(Problem description):
Please reproduce, exactly and in full, the lines from the one containing "Task: estimate the HSE06" to the end of the material below.

#####

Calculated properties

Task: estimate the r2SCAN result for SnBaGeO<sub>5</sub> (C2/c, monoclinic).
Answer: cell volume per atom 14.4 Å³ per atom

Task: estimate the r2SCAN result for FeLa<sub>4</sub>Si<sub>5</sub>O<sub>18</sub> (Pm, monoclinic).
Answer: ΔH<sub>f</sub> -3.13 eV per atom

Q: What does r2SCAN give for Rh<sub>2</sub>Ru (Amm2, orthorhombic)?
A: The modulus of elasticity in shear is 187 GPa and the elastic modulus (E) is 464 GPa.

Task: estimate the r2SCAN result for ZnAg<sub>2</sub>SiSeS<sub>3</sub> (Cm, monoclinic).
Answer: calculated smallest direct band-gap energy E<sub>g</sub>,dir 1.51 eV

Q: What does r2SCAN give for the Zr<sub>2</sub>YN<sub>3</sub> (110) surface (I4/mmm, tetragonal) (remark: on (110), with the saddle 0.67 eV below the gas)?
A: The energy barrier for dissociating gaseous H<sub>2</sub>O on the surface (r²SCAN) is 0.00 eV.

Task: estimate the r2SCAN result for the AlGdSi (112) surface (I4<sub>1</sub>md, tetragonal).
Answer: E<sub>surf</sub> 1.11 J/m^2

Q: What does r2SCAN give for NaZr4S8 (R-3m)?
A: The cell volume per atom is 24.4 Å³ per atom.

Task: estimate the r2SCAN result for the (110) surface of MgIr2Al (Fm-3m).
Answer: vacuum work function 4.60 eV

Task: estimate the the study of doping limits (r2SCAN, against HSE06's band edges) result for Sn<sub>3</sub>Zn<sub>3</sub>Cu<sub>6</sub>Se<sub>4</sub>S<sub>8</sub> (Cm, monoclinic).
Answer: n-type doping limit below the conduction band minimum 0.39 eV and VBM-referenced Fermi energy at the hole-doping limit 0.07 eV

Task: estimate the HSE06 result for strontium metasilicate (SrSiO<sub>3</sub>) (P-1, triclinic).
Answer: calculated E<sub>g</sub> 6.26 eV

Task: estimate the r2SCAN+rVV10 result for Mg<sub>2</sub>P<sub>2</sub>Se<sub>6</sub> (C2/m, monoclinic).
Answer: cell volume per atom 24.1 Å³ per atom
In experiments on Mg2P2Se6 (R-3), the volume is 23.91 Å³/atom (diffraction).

#####

(Exercise solution):
Task: estimate the HSE06 result for strontium metasilicate (SrSiO<sub>3</sub>) (P-1, triclinic).
Answer: calculated E<sub>g</sub> 6.26 eV

Task: estimate the r2SCAN+rVV10 result for Mg<sub>2</sub>P<sub>2</sub>Se<sub>6</sub> (C2/m, monoclinic).
Answer: cell volume per atom 24.1 Å³ per atom
In experiments on Mg2P2Se6 (R-3), the volume is 23.91 Å³/atom (diffraction).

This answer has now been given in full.